Honestly though, there wasn’t one place I was more excited to be for a couple weeks than here inCalgary.  It is my getaway and I’ve been happy to see some of my very best friends during this trip back.  I trained here for 7 off-seasons for many reasons; my coach, Stuart McMillan, lived here and it was most important to me to have his expertise every day as I developed as a push athlete.  

Calgary is also home to North America’s only indoor ice push track, a luxury that afforded me the ability to hone my technique early in my career.  On a normal training day on the bobsled hill we take two trips down the track, giving a push athlete only two chances a day to perfect his craft.  In a one hour icehouse session I would be able to take anywhere from 8-12 pushes while keeping quality high.  That’s practically two weeks worth of bobsledding for a push athlete rolled into an hour! 

One of the final reasons I decided to stay here and train over the past Olympic cycle has been my discovery of my favorite hobby, fly-fishing.  Once I caught my first fish in the backcountry of the Canadian Rockies a couple hours from my house in Calgary, an hour from the nearest cell tour, I was hooked! 

Fly-fishing became my escape and the one activity I could do that would truly distract me from the stress of Olympic preparation.  There would be weeks where training would be so difficult and strenuous that by the time Saturday came around I could barely move.  But there would be one thing that would get me out of bed on Sunday, my one rest day, and that would be the rivers and streams of Alberta calling my name. 

My good friend Scott would knock on that door almost every Sunday no later than 6:30 a.m. and off we’d go.  A two hour drive to our favorite spots followed by 10 hours of hunting Cutthroat, Rainbow and Bull Trout, focusing on nothing but the patterns of the water and the coming hatch of fresh bugs that were certain to drive our prey bonkers.  After hiking upstream for the day, we’d have to find our way back to a path or a dirt road and return to the car for the painful two hour return to civilization. 

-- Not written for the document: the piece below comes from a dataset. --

2.107]}, "ωB97M-V_chemical_potential_less_that_with_no_outer_waters_kJ_per_mol": -19.1}], "the_first_cluster's_B3LYP-D4_atoms_Å": "Co 0.000 0.000 0.000; O 0.256 -0.372 2.096; N 1.213 -1.107 2.517; O 1.886 -1.756 1.713; O 1.434 -1.139 3.739; O 0.124 0.143 -2.187; N 0.805 -0.922 -2.300; O 1.068 -1.517 -1.216; O 1.179 -1.340 -3.386; O -1.339 1.590 0.346; O -1.605 -1.308 0.006; O 1.634 1.272 0.102; H -2.103 1.323 0.911; H -0.943 2.445 0.678; H -2.374 -0.922 0.481; H -1.917 -1.598 -0.897; H 1.601 2.022 -0.549; H 1.676 1.713 0.995; O 4.600 2.066 2.311; H 4.978 1.724 3.135; H 4.500 1.275 1.725; O 1.324 3.457 -1.445; H 0.797 3.237 -2.259; H 2.086 3.975 -1.745; O -2.274 -2.047 -2.461; H -3.004 -2.681 -2.526; H -2.586 -1.236 -2.943; O 1.040 1.455 4.801; H 0.113 1.648 5.009; H 1.050 0.509 4.546; O 4.069 0.004 0.533; H 3.229 0.423 0.241; H 3.766 -0.786 1.010; O 1.899 2.593 2.437; H 1.556 2.196 3.273; H 2.882 2.501 2.482; O -3.311 0.226 1.582; H -2.978 0.070 2.502; H -4.261 0.402 1.651; O -0.092 3.885 0.948; H 0.363 3.909 0.077; H 0.613 3.584 1.561; O -1.947 -0.225 3.869; H -1.103 -0.210 3.371; H -1.898 0.533 4.471; O -3.093 0.229 -3.705; H -2.917 0.989 -3.099; H -2.557 0.409 -4.492; O -2.525 2.335 -2.030; H -3.202 2.999 -1.835; H -2.135 2.076 -1.159; O -0.213 2.634 -3.519; H -1.089 2.675 -3.070; H 0.033 1.697 -3.407"}], "run_times": ["a search by a learned potential (OrbMol-v2, with a cheap continuum), with single points by B3LYP-D4 in C-PCM water in PySCF, 4 runs (3 to 20 atoms): 18 to 577 s each on 8 vCPUs (AMD EPYC).", "relaxation of the likeliest forms by B3LYP-D4 in C-PCM water, in PySCF, 3 runs (20 atoms): 1,533 to 3,416 s each on 8 vCPUs (AMD EPYC).", "a search by a learned potential (OrbMol-v2, with a cheap continuum), with single points and forces by B3LYP-D4 in C-PCM water in PySCF, 2 runs (20 atoms): 516 to 536 s each on 8 vCPUs (AMD EPYC).", "relaxation of the likeliest forms by B3LYP-D4 in C-PCM water, in PySCF, 2 runs (3 to 4 atoms): 17 to 21 s each on 4 vCPUs (AMD EPYC).", "vibrations by B3LYP-D4 in C-PCM water, in PySCF, 2 runs (3 to 4 atoms): 5 to 14 s each on 4 vCPUs (AMD EPYC, Intel Xeon).", "def2-TZVPD single points in PySCF, in four functionals in SMD water, and in ωB97M-V also in C-PCM and a vacuum, 10 runs (3 to 21 atoms): 11 to 1,617 s each on 4 vCPUs (AMD EPYC, Intel Xeon).", "vibrations by B3LYP-D4 in C-PCM water, in PySCF, 5 runs (17 to 21 atoms): 541 to 1,031 s each on 16 vCPUs (AMD EPYC, Intel Xeon).", "a search of outer waters by a learned potential (OrbMol-v2, with a cheap continuum), 6 runs (40 to 57 atoms): 620 to 1,259 s each on 32 vCPUs (AMD EPYC, Intel Xeon).", "relaxation with outer waters by B3LYP-D4 in C-PCM water, in PySCF, 3 runs (54 to 57 atoms): 991 to 2,706 s each on 32 vCPUs (AMD EPYC).", "vibrations with outer waters by B3LYP-D4 in C-PCM water, in PySCF, 11 runs (40 to 56 atoms): 1,091 to 2,304 s each on 32 vCPUs (AMD EPYC, Intel Xeon).", "def2-TZVPD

By all accounts this would be about the worst thing I could have been doing to my body after a huge week of training.  Talk to any physiologist and they would most certainly agree.  For me though, it was an escape.  It was hours upon hours of not dealing with the current stresses of the week, the month or the year.  I was fully engaged in what I was doing, just as I was fully engaged in my training when I was on the track. 

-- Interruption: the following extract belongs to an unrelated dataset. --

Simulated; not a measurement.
{"formula": "Mn2Fe3W(PO4)6", "space_group": "R3", "property": "band gap", "method": {"name": "HSE06, without phonons or spin–orbit coupling", "program": "dft", "known_error": "In our tests on 44 magnetic insulators of 3d metals, HSE06 missed the measured gap, mostly an edge of absorption, by 0.7 eV on average, and was usually too wide."}, "notes": ["Those differ slightly, which adds to the error of any difference between the runs, and can by itself fail a check.", "The least direct gap is taken within one spin.", "Spin–orbit coupling, which is left out, may change this gap.", "An atomic sphere holds only a third to three quarters of a 4d or 5d ion's spin.", "Coordinates of k are in the reciprocal axes of the conventional cell.", "The remaining notes are on the crystal's structure and ground state.", "The gap in r²SCAN+U may be too narrow, but a U on Mo or W can also open a gap in a crystal that is really a metal.", "The magnetic orders were compared without spin–orbit coupling, which is strong on W, and can change which is lowest.", "r²SCAN+U can choose the wrong magnetic order, or give one to a crystal that really has none."], "caution": "Some of these results are doubtful; see the notes after them.", "structure": {"cell": {"a": 8.617, "c": 20.95}, "sites": [["Mn", "3a", 0, 0, -0.0011], ["Mn", "3a", 0, 0, 0.4965], ["Fe", "3a", 0, 0, 0.1414], ["Fe", "3a", 0, 0, 0.3507], ["Fe", "3a", 0, 0, 0.6407], ["W", "3a", 0, 0, 0.8514], ["P", "9b", 0.0043, 0.711, 0.2452], ["P", "9b", 0.0373, 0.3694, 0.4107], ["O", "9b", 0.0056, 0.1958, 0.806], ["O", "9b", 0.0145, 0.8327, 0.9146], ["O", "9b", 0.0224, 0.1862, 0.4197], ["O", "9b", 0.1394, 0.6697, 0.8515], ["O", "9b", 0.14, 0.6739, 0.9726], ["O", "9b", 0.1424, 0.4692, 0.3526], ["O", "9b", 0.1675, 0.6854, 0.2405], ["O", "9b", 0.1672, 0.4815, 0.74]], "relaxed_in": "r²SCAN+U (U = 1.7 eV on Mn, 2.5 eV on Fe and 3 eV on W)", "starting_structure": "a calculated one from the Materials Project"}, "values": {"band_gap_eV": 2.0, "gap_type": "indirect, but nearly direct", "valence_top_at": "zone-boundary point k = (0.5, 0, 0.5)", "conduction_bottom_at": "Γ", "least_direct_gap_eV": 2.02, "least_direct_gap_at": "zone-boundary point k = (0, 0.5, 1)", "band_gap_with_spin_orbit_eV": null, "sizes_of_the_largest_moments_within_atomic_spheres_μB": {"Mn": 4.34, "Fe": 4.07, "W": 0.42}}, "ground_state": {"method": "r²SCAN+U", "program": "dft", "energy_above_hull_meV_per_atom": 15, "band_gap_eV": 1.91, "band_gap_with_spin_orbit_eV": 1.82, "magnetic_order": "ferrimagnetic"}, "notes_on_the_results": {"notes": ["Both edges belong to the minority spin.", "HSE06 can hold up moments and open a false gap in a compound of a 4d or 5d metal that is really a metal, as many ruthenates and molybdates are.", "HSE06 with spin–orbit coupling isn't set up here for magnets. The change that the coupling makes in r²SCAN+U would leave a gap of 1.91 eV, but what it does to this partly filled shell there needn't hold in HSE06."]}, "run_times": {"this_property": ["HSE06 single point with band energies (36 atoms, 16 k-points, bands at 3 k-points, spin-polarised): 1.8 min on 16 vCPUs (AMD EPYC).", "PBEsol+U single point, 2 runs (36 atoms, 9 k-points, spin-polarised): 13 to 19 s each on 4 vCPUs.", "PBEsol+U search for the lowest filling of the orbitals (36 atoms, 9 k-points, spin-polarised, light settings): 4.4 min on 4 vCPUs (Intel Xeon Platinum 8259CL).", "HSE06 single point with band energies (36 atoms, 16 k-points, bands at 3 k-points, spin-polarised): 6.1 min on 16 vCPUs (Intel Xeon).", "Together these used 2.4 vCPU-hours."]}}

When I’d return to training on Monday, consistently one of our biggest training volume days of the week, I’d be fresher than ever.  The day of driving and hiking paled in comparison to the stress relief my favorite activity provided me and that proved to be my training trump card.  I was recharged, more mentally and emotionally than anything else and that was all that mattered.  My mind healed my body. 

I now travel the country telling my story and hoping people can learn and be inspired from my experiences, both my failures and successes.  This one lesson is something that I can not emphasize enough with people…try it, just once.  It doesn’t have to be fishing but on your next day off, shut your phone off and BE the activity you’ve given yourself for the day.  Try it just once and you’ll be ‘hooked’, no pun intended!

I’m off to Vancouver tomorrow with a sponsor for the week, a place where I of course have fairly fond memories.  This will be my first time back since Team Night Train and I ended that 62-year drought in late February.  Needless to say, I’m excited to return!